Thursday 25 March 2021

Johnson's worthless assurances

The very first order that I ever got in my sales 'career' - if you could describe it as that - was from what I think would be called a gentleman farmer in Darley Dale, Derbyshire.  I remember it because when I visited him to finalise the details, he eventually told me to 'get on with it.'  I asked if we could have an order number and he looked at me as if I'd gone mad. "What do you want that for, I've told you to get on with it?" he said. I muttered something about our accounts department and he got a piece of paper, wrote a few words of description, dated and put the number 1 on it.

I think it was the first (and probably the last) order he had ever written out. He ran a business where his word was as good as any written contract and suppliers delivered stuff and he paid for it. That's how it worked.  His word was his bond and you knew where you stood with him. I don't believe this was that abnormal at the time (about 1970).

He had an incentive to keep his word, too. Because, had he broken it once, his whole business model would have changed. Nobody would ever be able to rely on him again.

I begin with this story because I'm not sure what we've now come to in this country. There was a time when I assumed an assurance from a prime minister meant something - I'm sure I'm right on this.  A man who sends out letters with a title which begins The Right Honourable, must have been trusted to keep his word.  But now apparently not.

We learned this week the military is to be cut by 10,000 men, which is in direct contradiction to firm assurances from the PM and the Tory manifesto. The figures are not quite as bad as the headline suggests because the 'cut' is to the establishment figure of 82,000 down to 72,000 by 2025 but we have only got 76,500 anyway. Nonetheless it is a cut, something Boris Johnson said wouldn't happen.

The BBC report:

"The size of the Army will be at its smallest since 1714 - with just 72,500 regular soldiers.

"The number of tanks will be cut from 227 to 148 upgraded ones. The RAF will lose 24 of its older Typhoon jets and its fleet of Hercules transport aircraft. And the Royal Navy will be retiring two of its older frigates early before new ones come into service."

I'm not an expert on defence matters (or anything else) and it may be the right thing to do, but Johnson never leaves himself any wriggle room when he makes these grand pledges and he never apologise later.  The result is a constant corroding of the old values.

The defence pledge is only the latest in a long line of 'assurances' or 'pledges' or 'commitments' made by Johnson, not least to the people of Northern Ireland about the Irish sea border - 'no British prime minister could or should accept one' until they do.  All have turned out like junk bonds, totally worthless.

So, none of this will come as a surprise - and this is the problem. We have become inured to dishonesty and lies, to devious and untrustworthy politicians. Nobody bothers any more. The newspapers barely touch on it and the BBC don't mention it at all.

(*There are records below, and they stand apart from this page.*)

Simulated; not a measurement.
{"formula": "Ca2SiO4", "space_group": "Pnma", "property": "core-level binding energy in X-ray photoemission", "of": {"line": "O 1s"}, "method": {"name": "HSE06 without the valence electrons' spin–orbit coupling, with a core electron taken out of one atom in a supercell of 56 atoms, and the valence electrons relaxed (ΔSCF)", "program": "dft", "known_error": "In our tests without moments, this calculation in HSE06 missed 25 measured lines of B to Ti by 0.45 eV on average, mostly on the low side."}, "notes": ["The hole leaves the supercell charged. The DFT code adds 0.77 eV for its periodic images, with the electrons' permittivity of 2.8 that it gives in r²SCAN.", "Counted from the valence band's top, an energy tells as much of that top as of the atom's charge, and a spectrum that is counted from the Fermi level would lie higher.", "The sites of O are numbered as the structure lists them, and a value without a site is the mean over its atoms.", "The energies are the calculation's own, with no measured line to set their scale. In the supercell, the DFT code's search for a lower state of the electrons was off. Satellites, vibrations and surfaces are left out.", "The remaining notes are on the crystal's structure and ground state.", "The gap in r²SCAN is typically 20 to 30% too narrow, by our tests."], "structure": {"cell": {"a": 11.206, "b": 6.748, "c": 5.075}, "sites": [["Ca", "4a", 0, 0, 0], ["Ca", "4c", 0.2193, 0.25, 0.4903], ["Si", "4c", 0.4036, 0.25, 0.9272], ["O", "4c", 0.0391, 0.25, 0.7028], ["O", "4c", 0.4073, 0.25, 0.2475], ["O", "8d", 0.1623, 0.5555, 0.297]], "relaxed_in": "r²SCAN", "starting_structure": "a measured one from the Crystallography Open Database"}, "values": {"binding_energy_from_the_valence_band_top_eV": 526.86, "binding_energy_from_the_valence_band_top_by_site_eV": {"O1": 526.91, "O2": 527.07, "O3": 526.73}, "counted_from": "the valence band's top"}, "ground_state": {"method": "r²SCAN", "program": "dft", "energy_above_hull_meV_per_atom": 0, "magnetic_order": "none"}, "notes_on_the_results": {"notes": ["The same calculation in plain r²SCAN gives a mean of 528.35 eV. Part of that difference is the core's own, and alike in all of the element's crystals."]}, "run_times": {"this_property": ["HSE06 single point (28 atoms, 16 k-points): 24 s on 16 vCPUs (AMD EPYC).", "r²SCAN DFPT permittivity and Born charges with their ground state (28 atoms, 24 k-points, further k-points of its own for the field's response): 17 s on 16 vCPUs (AMD EPYC).", "pydefect, image-charge correction: 3 s on 4 vCPUs (Intel Xeon).", "HSE06 ΔSCF core-level binding energy from a ground state and a spin-polarised core-hole run, 3 runs (56 atoms, 8 k-points): 17 to 21 min each on 16 vCPUs (AMD EPYC), summing to 56 min.", "r²SCAN single point (28 atoms, 16 k-points): 8 s on 4 vCPUs (AMD EPYC).", "r²SCAN ΔSCF core-level binding energy from a ground state and a spin-polarised core-hole run, 3 runs (56 atoms, 8 k-points): 36 to 44 s each on 16 vCPUs (AMD EPYC), summing to 1.9 min.", "Together these used 16 vCPU-hours."]}}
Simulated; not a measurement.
{"formula": "BaSrAs", "space_group": "P2_1/m", "property": "magnetic ground state among collinear orders", "method": {"name": "r²SCAN+rVV10", "program": "dft", "known_error": "On metals with no moment on V to Ni or in an f shell in our tests, it told rightly whether a magnet has a net moment or is an antiferromagnet in 4 of 7, gave moments to 7 of 18 that have no magnetic order, and made weak magnets' moments several times too large. Its competing phases and elements may have used any of our builds. Put on one zero, their energies agreed within 0.13 meV per atom in nine of ten, but about one magnetic run in fifty ended in another state."}, "notes": ["The polarisation is averaged over about 0.1 eV."], "caution": "Some of these results are doubtful; see the notes after them.", "values": {"magnetic_order": "ferromagnetic", "kind_of_order_is_decided_in_this_method": false, "net_moment_μB_per_formula_unit": 0.13, "magnetisation_T": 0.01, "spin_polarisation_at_fermi_level_percent": 43, "list_of_orders": [{"order": "parallel spins", "energy_meV_per_magnetic_atom": 0}, {"order": "no moments", "energy_meV_per_magnetic_atom": 39}]}, "structure": {"cell": {"a": 7.79, "b": 4.634, "c": 8.043, "beta": 92.78}, "sites": [["Ba", "2e", 0.2225, 0.25, 0.097], ["Sr", "2e", 0.7951, 0.25, 0.4107], ["As", "2e", 0.0056, 0.25, 0.7461]], "relaxed_in": "r²SCAN+rVV10", "starting_structure": "a calculated one from the Alexandria database"}, "ground_state": {"method": "r²SCAN+rVV10", "program": "dft", "energy_above_hull_meV_per_atom": 92}, "notes_on_the_results": {"notes": ["By their coarse meshes of k-points, the list's energies can be several meV off.", "In a separate calculation of its elastic constants at 0 K, a strain lowered the structure's energy, so it came out mechanically unstable. These values are for it undistorted.", "The magnetic order is undecided, since no order with opposed spins was tried. The values are for parallel spins. The moment lies between the atoms. DFT often gives a metal weak moments that the real one lacks, so this one's may not be real.", "This is the lowest state found from two collinear starts. The list's distances and energies, per Ba, are from rougher runs with fewer k-points, on the structure relaxed from parallel spins. With the two compared states relaxed and with the full k-points, the best other state lies 33 meV per Ba higher. Most of the moment lies outside the spheres of the atoms that count as magnetic, so these energies aren't couplings between those atoms' spins."]}}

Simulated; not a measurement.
{"formula": "CaMg2F6", "space_group": "C2/m", "property": "electric field gradients and quadrupole couplings", "method": {"name": "r²SCAN", "program": "dft", "known_error": "In our tests on 74 crystals, 83 quadrupole couplings of various elements lay typically 10% from the measured ones, and within 25% four times in five, though small ones can be far off."}, "notes": ["The gradients are for atoms at rest. Vzz is the tensor's principal value of largest size. A coupling is the size of eQVzz/h, for the isotope's tabulated quadrupole moment Q (Stone, IAEA, INDC(NDS)-0833, 2021). A site's number counts its element's sites in the structure's order.", "The remaining notes are on the crystal's structure and ground state.", "The gap of a halide in r²SCAN is typically 25 to 35% too narrow, by our tests."], "values": {"sites": {"Ca": {"Vzz_1e21_V_per_m2": 3.67, "asymmetry": 0.28, "isotope": "43Ca", "quadrupole_coupling_size_MHz": 3.62, "highest_NQR_line_MHz": 0.77}, "Mg": {"Vzz_1e21_V_per_m2": 0.6, "asymmetry": 0.59, "Vzz_axis": "towards a neighbouring F", "isotope": "25Mg", "quadrupole_coupling_size_MHz": 2.91, "highest_NQR_line_MHz": 0.823}, "F1": {"Vzz_1e21_V_per_m2": -3.1, "asymmetry": 0.28}, "F2": {"Vzz_1e21_V_per_m2": -3.22, "asymmetry": 0.67}, "F3": {"Vzz_1e21_V_per_m2": -1.99, "asymmetry": 0.46}}}, "structure": {"cell": {"a": 9.929, "b": 3.816, "c": 7.023, "beta": 118.04}, "sites": [["Ca", "2a", 0, 0, 0], ["Mg", "4i", 0.1732, 0, 0.5976], ["F", "4i", 0.0158, 0, 0.69], ["F", "4i", 0.2926, 0, 0.4208], ["F", "4i", 0.3482, 0, 0.8833]], "relaxed_in": "r²SCAN", "starting_structure": "a calculated one from the Alexandria database"}, "ground_state": {"method": "r²SCAN", "program": "dft", "energy_above_hull_meV_per_atom": 41, "magnetic_order": "none"}, "run_times": {"this_property": ["r²SCAN single point with electric field gradients (9 atoms, 360 k-points): 10 s on 4 vCPUs (AMD EPYC)."]}}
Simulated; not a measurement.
{"formula": "YMn4Ge6", "space_group": "I-42m", "property": "plasma frequency and Fermi velocity", "method": {"name": "r²SCAN", "program": "The DFT code and BoltzTraP2 26.3.1", "known_error": "In our tests on 28 metals, its plasma frequencies missed the measured ones by 13% in the median and were mostly too high, most of all in the magnets Fe and FeSn, at 1.7 and 2.6 times the measured."}, "notes": ["BoltzTraP2 interpolated the bands from 256 irreducible k-points. The sums over the Fermi surface are at 300 K, without spin–orbit coupling, averaged over magnetic domains. The plasma frequency is Drude's, unscreened. All electrons are taken to have one mean free path λ, which isn't calculated. Correlations that make electrons heavier are left out.", "These are the figures of the magnetic order that is given, and can change much with that order.", "The remaining notes are on the crystal's structure and ground state.", "r²SCAN can give a metal moments that are too large, or that the real one lacks, and can choose the wrong order."], "caution": "Some of these results are doubtful; see the notes after them.", "structure": {"cell": {"a": 6.449, "c": 8.828}, "sites": [["Y", "2a", 0, 0, 0], ["Mn", "8i", 0.1586, 0.1586, 0.4172], ["Ge", "4c", 0, 0.5, 0], ["Ge", "8i", 0.1955, 0.1955, 0.6986]], "relaxed_in": "r²SCAN", "starting_structure": "a calculated one from the Open Quantum Materials Database"}, "values": {"plasma_frequency_eV": 1.07, "rms_fermi_velocity_1e5_m_per_s": 1.79, "resistivity_times_mean_free_path_1e-16_ohm_m2": 87.3}, "ground_state": {"method": "r²SCAN", "program": "dft", "energy_above_hull_meV_per_atom": 189, "magnetic_order": "antiferromagnetic"}, "notes_on_the_results": {"notes": ["On their own k-mesh, these sums have 0.23 states per eV and atom at the Fermi level.", "The resistivity times λ is 88.2 × 10⁻¹⁶ Ω m² in the ab plane and 85.6 along c, with a harmonic mean of 87.3.", "In this method it has few carriers, whose number rests on a slight overlap of the bands, so these figures are only rough.", "The remaining notes are on the crystal's structure and ground state.", "In its magnetic order, a distortion shifts atoms by up to 0.04 Å, which is averaged out in the structure that is given."]}, "run_times": {"this_property": ["r²SCAN single point with band energies, 5 runs (22 atoms, 256 k-points, spin-polarised): from 90 s (bands at 42 k-points) to 6.1 min (bands at 320 k-points) on 16 vCPUs (Intel Xeon), summing to 19 min.", "BoltzTraP2, band interpolation and Boltzmann transport, 3 runs (22 atoms, 16 bands): from 4 s (42 irreducible k-points) to 4 s (256 irreducible k-points) on 4 vCPUs (AMD EPYC), summing to 12 s.", "Together these used 5.0 vCPU-hours."]}}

This may not matter to many people but in the House of Commons, they still keep up the pretence that all MPs are honourable (or right honourable if you're a member of the privy council) and none of them tell lies. But we can see for ourselves from official government statements that the PM regularly gives us dishonest answers or says things which are clearly and provably wrong.

This is as far as I can see, is the last convention and you can understand why they want to maintain the fiction that nobody ever knowingly misleads. Once that is gone (and it can't last much longer) the whole of our parliamentary democracy is at risk.

Johnson has no incentive to be truthful. Everybody knows he's a congenital liar and serially dishonest. His reputation was trashed decades ago and the public seem to like him, so he has nothing to lose.

But if the PM tells lies and accepts them from his own ministers, it poisons the whole of government. Civil servants struggle to clean up afterwards. They have a legal duty to be honest and impartial and it seems to me they are having difficulty keeping up and must spend a disproportionate amount of time bending a lie back into the shape of the truth as best they can.

There seems to be a general acceptance that if you speak like an aristocrat and pronounce 'Brown' as Brine and torture your vowels in that peculiar upper class way, you must be born to lead.  But Boris Johnson is I'm afraid, bringing the office he holds and the entire nation into disrepute. If we are not careful, his legacy will be the wholesale devaluing of public life in this country.